Exquisito (Exquisite)
Marked by a firm, yet elastic embrace, hands helf comfortably and with dynamism, and proper axis. This embrace is almost extinct, and can usually only be seen in capitivity. For in situ observation of this rare creature, a trip to Buenos Aires is recommended.


6 comments:

miss tango in her eyes said...

I will have to take note of the Villa Urquiza finger spread, now that I am in this barrio. Frankly I think spreading the fingers like a bunch of bananas does not look very elegant. Also I can here my ballet teacher Nadia, scolding my 6 year old self. NO BANANA FINGERS!

La Planchadora said...

HAHA! Well, Geraldine Rojas and Jennifer Bratt do the Urquiza thing with hands that look more like jewelry models than banana fingers, so I know it's possible to look nice with it, but that is the most hilarious description of the spread hand I've ever heard. I'm going to treasure that one.

Caroline said...

There is one more embrace that I call the Vise - which is when the man squeezes your ribcage till you are half-smothered while grinding his crotch up against yours, thereby rendering all steps except for back steps impossible to perform. It could also be known as the Turista embrace for it seems to be imposed on naive female tourists only.

Tina said...

You may wanna specify that's it's more of an upside-down 'V', lest beginners start leaning away from each other to form a real 'V'... ;-)

Great job with the descriptions!

24tango said...

Regardless of how physically the embrace is made it is the feeling that we transmit and reciprocate that makes the actual difference.

Some embraces are calm, others are nervous, some are passionate and warm, and the same physical hold from another person may not give us enjoyment; it may feel unwelcome and intrusive. It is whom we hold that often determines how we hold them and I feel the embrace settles into its naturally expected form by the couple once the first few steps are taken.
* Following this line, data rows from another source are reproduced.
# Output of a DFT surrogate for possibly hypothetical materials (not calculations)

With ML-r²SCAN, we obtain for the (111) surface of PdPtSn in F-43m a work function of 4.62 eV.

With ML-HSE, we obtain for Cl substituting for Se in HgIn₄As₄Se in R3m (remark: further charges may be stable) a (+/0) charge transition level above the VBM of 0.27 eV.

With ML-r²SCAN, we obtain for K₃Sr₂Ta₃Ga₂O₁₆ in P1̄ (remark: without LO-TO splitting) a highest phonon wavenumber at q = 0 (without LO–TO splitting) of 1001 1/cm.

Calculations on Ca₃LaAl₄ in P4/mmm with ML-r²SCAN yield an estimated band-gap energy of 0.00 eV.

Calculations on Sc₃Co₇Ga₂ in P6̄2m with ML-r²SCAN yield an estimated band-gap energy of 0.00 eV.

With ML-r2SCAN+U+rVV10, we obtain for the (001) facet of copper(II) hexafluorotitanate in I4/mmm an E_vac − E_VBM of 9.14 eV.

Calculations on amorphous W53Pb31Al16 with ML-r²SCAN (remark: a learned potential made the glass) yield a per-atom formation energy of 0.43 eV/atom.

Calculations on Fr2MnS2 in Ibam with ML-r2SCAN+rVV10 yield an estimated band-gap energy of 2.18 eV.

Calculations on Hg₂P₂Se₆ in C2/m with ML-r2SCAN+rVV10 (remark: without LO-TO splitting) yield a highest phonon wavenumber at q = 0 (without LO–TO splitting) of 486 1/cm.

Calculations on hexagonal MoS₂(0001) with a Ta₅B₆(010) overlayer with ML-r2SCAN+rVV10 with HSE06 band edges (remark: this method failed a lab check) yield an electron barrier height of 0.55 eV.

With ML-r2SCAN+rVV10, we obtain for monolayer ZrNCl on Os(10-10) an unrelaxed interfacial cleavage energy of 0.46 J m-2.

Calculations on Ge₂SbCu₃ in R3̄m with ML-r²SCAN yield a bulk modulus of 92 GPa.

With ML-r2SCAN+rVV10, we obtain for LiGaAlSbO₆ in Pna2₁ an estimated band-gap energy of 3.46 eV.

With ML-r²SCAN, we obtain for a dilute solid solution of calcium in manganese metal in I4/mmm a heat of solution with respect to the pure elemental solute of 1.63 eV.

Calculations on TiC on BeTe(110) with ML-r²SCAN yield an interfacial energy γ of 0.72 J m-2.

With ML-r2SCAN+rVV10, we obtain for H₁₀C₃N₆O₂ in P3₂ an effective mass (holes) of 10.4 m_0.

Calculations on amorphous Bi₀.₅₈Te₀.₂Nb₀.₁₂Sr₀.₁Ox with ML-r²SCAN (remark: a learned potential made the glass) yield a DC dielectric constant of 24.9.

With ML-r2SCAN with HSE06 band edges, we obtain for Zn substituting for Gd in FrGdO₂ in P6₃/mmc (remark: further charges may be stable) a (+/0) charge transition level above the VBM of 0.76 eV.

With ML-r2SCAN with HSE06 band edges, we obtain for Be substituting for La in La₂Pd₂O₅ in P4₂/m (remark: further charges may be stable) a (0/−) charge transition level above the VBM of 0.63 eV.

Calculations on Ba₂Pb₃O₈ in C2/m with ML-r²SCAN yield an electron effective mass m* of 0.40 m_0.

With ML-RPBE, we obtain for the (011̄2) facet of Sr₇Mg₂Zn₆Ir₉Rh₆ in P3̄m1 an energy of nitrogen adsorption with the revised Perdew–Burke–Ernzerhof (RPBE) functional of -0.68 eV.

With ML-GGA-PBEsol, we obtain for NiBe₂Al₄ in Cmcm an estimated band-gap energy of 0.00 eV.

With ML-r2SCAN+rVV10, we obtain for La₇Dy₅Se₁₄S₁₁ in Cmcm a formation enthalpy of -2.00 eV/atom.

Calculations on Cmcm La3TaO7(001) on P4/nmm LaSF(001) with ML-r2SCAN+rVV10 with HSE06 band edges yield a band offset VBM(La₃TaO₇) − VBM(LaSF) of -0.68 eV.

Calculations on amorphous Sn66In19Hf11W4 oxide with ML-r2SCAN+rVV10 (remark: a learned potential made the glass) yield a Young's modulus E of 123 GPa.

Calculations on Cs₂LiFeF₆ in Fm3̄m with ML-r2SCAN+U yield an estimated band-gap energy of 3.81 eV.

With ML-r2SCAN+rVV10, we obtain for ReO₃(110) covered by Sb(0001) (remark: this method failed a lab check) an ideal work of separation (W_sep) of 0.37 J m-2.

With ML-r²SCAN, we obtain for the amorphous SiO₂/HfO₂ interface modified by an oxide layer of 50 at.% Te and 50 at.% Rb on a cation basis (remark: a learned potential made the glass; this method failed a lab check; the HfO2 is largely crystalline) a threshold-voltage change (ΔVTH) of -1.417 V.

Calculations on the In₀.₅Ga₀.₅As–InAs₀.₁₈₇₅P₀.₈₁₂₅ heterointerface, pseudomorphic on AlAs(001) with ML-HSE06 with spin–orbit coupling (remark: this method failed a lab check) yield a band offset VBM(In₀.₅Ga₀.₅As) − VBM(InAs₀.₁₈₇₅P₀.₈₁₂₅) of 0.32 eV.

With ML-r²SCAN, we obtain for ordered MgAl₄.₅Ga₀.₅ in P4/mmm a Drude plasma energy ħΩ_p of 9.38 eV.

With ML-r²SCAN, we obtain for the (010) surface of Ca2VN3 in Cmce an E_vac − E_VBM of 2.95 eV.

With ML-r²SCAN, we obtain for the (211) facet of Ca₅TiAl₂N₃ in P4/mmm a work function of 2.61 eV.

What I personally enjoy most is the feeling of what you refer as to "Exquisito" however I would like to add that there are many other parts in the world where this embrace exists and it does not have to be hoped and searched for in BsAs alone.

Travelling from a "V" to an "A" may be a journey of many embraces but it is certainly worth the destination when we reach it.

I loved your taxonomy, thank you!

MilongaCat.

Anonymous said...

You seem to have forgotten my personsal favorite: the non-tango dancer's embrace. Usually found with heretic leaders who primarily dance ballroom, this embrace is shaped like an upright Y and is notable for the extreme amounts of pressure put on the follower's lower back and the constant rigidity of the dance frame. Meant to simulate gliding, this embrace attempts to encourage large steps, while simultaneously making them next to impossible in most direction because of the lack of room between the partners' thighs. Like in the Lanzar, the follower does tend to develope arm muscles, as well as a habit of leading herself, as she is expected to step without receiving any sort of signal from the leader's core.